**Task instructions:**
In the blog post about finding library clips for a slide show, how much of the "Marian the Librarian" clip did the writer want?

**Selected passage:**
Sunday, August 15, 2010

Beastly things

For the Slide Show of Doom I was putting together for Open Day, I had the brief of finding "interesting YouTube clips about libraries" and peppering them throughout. Now, if you are a librarian, there are plenty of YouTube clips about libraries which you may personally find "interesting", but which, on reflection, aren't really suitable for the general public.

I found a clip stolen from the Disney production of The Music Man, starring Matthew Broderick and Kristin Chenoweth (who I loved in West Wing and was the only person worth watching in RV). It was one of the spate of classic musicals remade for TV by Disney during the early 2000s, and the clip I found was, of course, the "Marian the Librarian" number - which was brilliant. Only, it went for over seven minutes, and I wanted exactly 14 seconds' worth. Just the exchange leading to the punchline:

"What would you like to take out?
"The librarian."

The various means I had at hand for keeping and cutting the clip simply would not work with the PowerPoint slide I was putting together. Every time I thought I'd managed to side-step one problem, it wouldn't work for a completely different reason. In the end, I had to forgo using that clip because I just couldn't get everything to work together for free, and I'd already wasted enough time downloading programs that looked helpful, but weren't. However, I found myself left with a desire to watch the rest of the movie.

**Data extract:**
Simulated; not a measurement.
{"formula": "LuTiO3", "space_group": "Pnma", "property": "lattice thermal conductivity", "of": {"temperature_K": 300}, "method": {"name": "the phonons' Boltzmann equation with three-phonon, four-phonon and isotope scattering but none by spins, and wave-like tunnelling between branches, on forces from r²SCAN+U", "program": "The DFT code, phono3py 4.13 and FourPhonon 1.3, with our own scripts for the force constants", "known_error": "In our test of r²SCAN near 300 K on 44 crystals that are bonded in three dimensions, it lay typically 13% above single crystals' measured values and 50% above polycrystals', and one in ten was off by a factor of 2. None of those was a metal or a magnet, or held hydrogen."}, "notes": ["The crystal is taken as perfectly ordered, and any mixing of its elements on one kind of site, as in a solid solution, would usually lower the conductivity, and greatly if their masses differ widely.", "The conductivity is a mean over directions, for the perfect lattice as it is at 0 K, whether or not that survives to this temperature.", "The force constants were fitted to the forces in 70 randomly displaced supercells, with Born charges found by perturbation theory with PBEsol+U, on the crystal as relaxed in that, with a U of 4 eV on Ti.", "The forces are those of the ferromagnetic state that was calculated, at 0 K. Heat that the spins carry is left out, and so is their scattering of phonons. That scattering would lower the lattice's part, above all where the spins are disordered. In our test at 300 K, MnF₂, MnO and MnTe, and NiO and Fe₂O₃ with a U, came out at 0.7 to 1.4 times their measured conductivities, but Cr₂O₃ at 3.4 times.", "The strongest bonds set the cubic forces' share, which says little of a loosely held atom.", "The carriers' medians are weighted by the heat that each mode carries, and that of the free path needn't be the product of the other two. These medians follow whichever modes still carry the heat, so more scattering can raise them.", "Branches are counted from the lowest at each wavevector.", "The phonons' mesh has 315 wavevectors, and a listed mode's share of the heat is that of all its equivalent wavevectors together. The modes nearest Γ also stand for the longer waves that the mesh misses, so their shares, and those of the lowest frequencies, depend on the mesh.", "Tunnelling between branches is in the conductivity, and is left out of the shares of the heat and of the medians.", "The grains' walls are taken to scatter every phonon. The values by axis within one grain have the bulk crystal's tunnelling.", "An element's sites are numbered in the order in which the structure lists them.", "The heat capacity and the diffusivity too are the vibrations' alone.", "Wavevectors q are in the reciprocal axes of the conventional cell.", "The remaining notes are on the crystal's structure and ground state.", "r²SCAN+U can choose the wrong magnetic order, or give one to a crystal that really has none.", "A U can give moments to a compound with one d electron that really has none, as it does the metal SrVO₃, and VO₂, whose ions really pair."], "structure": {"cell": {"a": 5.66, "b": 7.578, "c": 5.261}, "sites": [["Lu", "4c", 0.0759, 0.25, 0.4753], ["Ti", "4a", 0, 0, 0], ["O", "4c", 0.4475, 0.25, 0.6358], ["O", "8d", 0.1865, 0.5633, 0.6878]], "relaxed_in": "r²SCAN+U (U = 1.4 eV on Ti)", "starting_structure": "a calculated one from the Open Quantum Materials Database"}, "values": {"conductivity_W_per_m_K": 4.4, "conductivity_by_axis_W_per_m_K": {"a": 5.0, "b": 4.0, "c": 4.3}, "isotopically_pure_conductivity_W_per_m_K": 4.5, "conductivity_in_100_nm_grains_W_per_m_K": 3.2, "conductivity_by_axis_within_one_100_nm_grain_W_per_m_K": {"a": 3.2, "b": 3.3, "c": 3.0}, "frequency_below_which_heat_is_carried_in_100_nm_grains_cm-1": {"50%": 77, "90%": 359}, "percent_of_heat_by_the_lowest_three_branches_in_100_nm_grains": 53, "lattice_thermal_diffusivity_mm2_per_s": 1.5, "isochoric_heat_capacity_MJ_per_m3_K": 2.9, "heat_carriers": {"median_free_path_nm": 31, "median_speed_km_per_s": 2.7, "median_lifetime_ps": 10, "percent_of_heat_capacity_that_carries_half_the_heat": 0.56}, "frequency_below_which_heat_is_carried_cm-1": {"50%": 57, "90%": 305}, "percent_of_heat_by_frequency_cm-1": {"0 to 50": 36, "50 to 100": 35, "100 to 150": 6, "150 to 200": 3, "200 to 250": 5, "250 to 300": 5, "300 to 350": 3, "350 to 400": 3, "over 400": 4}, "percent_of_heat_by_branch": {"1": 20, "2": 19, "3": 28, "4": 2, "5": 1, "6": 0, "7 to 60": 30}, "modes_that_carry_the_most_heat": [{"branch": 3, "at": "q = (1/7, 0, 0)", "equivalent_wavevectors": 2, "frequency_cm-1": 55, "speed_km_per_s": 6.1, "lifetime_ps": 36, "percent_of_heat": 7.8}, {"branch": 3, "at": "q = (0, 0, 1/9)", "equivalent_wavevectors": 2, "frequency_cm-1": 43, "speed_km_per_s": 5.8, "lifetime_ps": 39, "percent_of_heat": 5.9}, {"branch": 2, "at": "q = (1/7, 0, 1/9)", "equivalent_wavevectors": 4, "frequency_cm-1": 35, "speed_km_per_s": 3.0, "lifetime_ps": 47, "percent_of_heat": 4.0}, {"branch": 3, "at": "q = (1/7, 0, 1/9)", "equivalent_wavevectors": 4, "frequency_cm-1": 66, "speed_km_per_s": 5.3, "lifetime_ps": 11, "percent_of_heat": 2.9}, {"branch": 3, "at": "q = (0, 1/5, 0)", "equivalent_wavevectors": 2, "frequency_cm-1": 46, "speed_km_per_s": 4.6, "lifetime_ps": 22, "percent_of_heat": 2.9}, {"branch": 3, "at": "q = (0, 1/5, 1/9)", "equivalent_wavevectors": 4, "frequency_cm-1": 60, "speed_km_per_s": 4.5, "lifetime_ps": 13, "percent_of_heat": 2.6}, {"branch": 2, "at": "q = (1/7, 0, 0)", "equivalent_wavevectors": 2, "frequency_cm-1": 29, "speed_km_per_s": 3.3, "lifetime_ps": 36, "percent_of_heat": 2.3}, {"branch": 1, "at": "q = (0, 1/5, 0)", "equivalent_wavevectors": 2, "frequency_cm-1": 26, "speed_km_per_s": 2.9, "lifetime_ps": 44, "percent_of_heat": 2.3}], "heat_capacity_weighted_anharmonic_linewidth_percent_of_frequency": 2.5, "cubic_forces_at_classical_thermal_displacements_percent_of_harmonic": 14, "four_phonon_percent_of_heat_carrying_phonons_scattering": 10, "tunnelling_percent_of_conductivity": 11}, "ground_state": {"method": "r²SCAN+U", "program": "dft", "energy_above_hull_meV_per_atom": 0, "magnetic_order": "ferromagnetic"}, "notes_on_the_results": {"notes": ["The conductivity would be 10% higher without four-phonon scattering, and unchanged in the relaxation-time approximation.", "Our own correction for the longest sound waves, which phono3py's mesh samples poorly, gives 16% of the conductivity.", "Tunnelling isn't calculated again for the mean values without four-phonon scattering, with one isotope of each element and in grains, but is held at 0.50 W/(m K).", "By the fitted force constants, the lowest optical mode at Γ is 79 cm⁻¹, moving the atoms mostly along b, with 83% of its kinetic energy on Lu and 13% on O (13% on O2); and the lowest mode of the waves that double the cell, at q = (0, 1/2, 0), is 62 cm⁻¹, moving the atoms mostly along c, with 75% of its kinetic energy on Lu, 14% on O and 11% on Ti.", "A separate calculation of its harmonic spectrum, by frozen waves, found no imaginary mode at its own wavevectors."]}, "run_times": {"this_property": ["Drawing of randomly displaced supercells: 3 s on 4 vCPUs (Intel Xeon).", "r²SCAN+U single point, 16 runs (spin-polarised): from 5 s (60 atoms, 12 k-points) to 7 s (100 atoms, 12 k-points) on one H100 GPU, summing to 94 s.", "r²SCAN+U single point, 46 runs (spin-polarised): from 39 s (60 atoms, 12 k-points) to 7.4 min (100 atoms, 18 k-points) on 16 vCPUs, summing to 96 min.", "r²SCAN+U single point, 12 runs (spin-polarised): from 1.8 min to 19 min (both of those: 60 atoms, 12 k-points) on 4 vCPUs, summing to 69 min.", "PBEsol+U single point, 5 runs (20 atoms, spin-polarised): from 7 s (24 k-points, light settings) to 88 s (180 k-points) on 4 vCPUs, summing to 2.6 min.", "PBEsol+U search for the lowest filling of the orbitals, 2 runs (20 atoms, 18 k-points, spin-polarised, light settings): 16 s to 2.1 min each on 4 vCPUs (Intel Xeon 6975P-C).", "PBEsol+U relaxation (20 atoms, 54 k-points, spin-polarised, 6 steps): 33 s on 4 vCPUs (AMD EPYC 9R45).", "PBEsol+U single point with band energies, 2 runs (20 atoms, 180 k-points, spin-polarised): 45 s (bands at 74 k-points) and 74 s (bands at 32 k-points) on 4 vCPUs (Intel Xeon).", "PBEsol+U DFPT permittivity and Born charges with their ground state (20 atoms, 72 k-points, 288-point k-mesh for the field's response in a reduced basis, spin-polarised): 3.7 min on 16 vCPUs (AMD EPYC).", "phono3py and FourPhonon, phonon Boltzmann transport with three-phonon scattering and randomly sampled four-phonon processes, after a fit of force constants to given forces (20 atoms, 315 three-phonon q-points): 5.6 min on 16 vCPUs (AMD EPYC).", "Together these used 33 vCPU-hours and 94 s of an H100."]}}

**Response area:**
Exactly 14 seconds.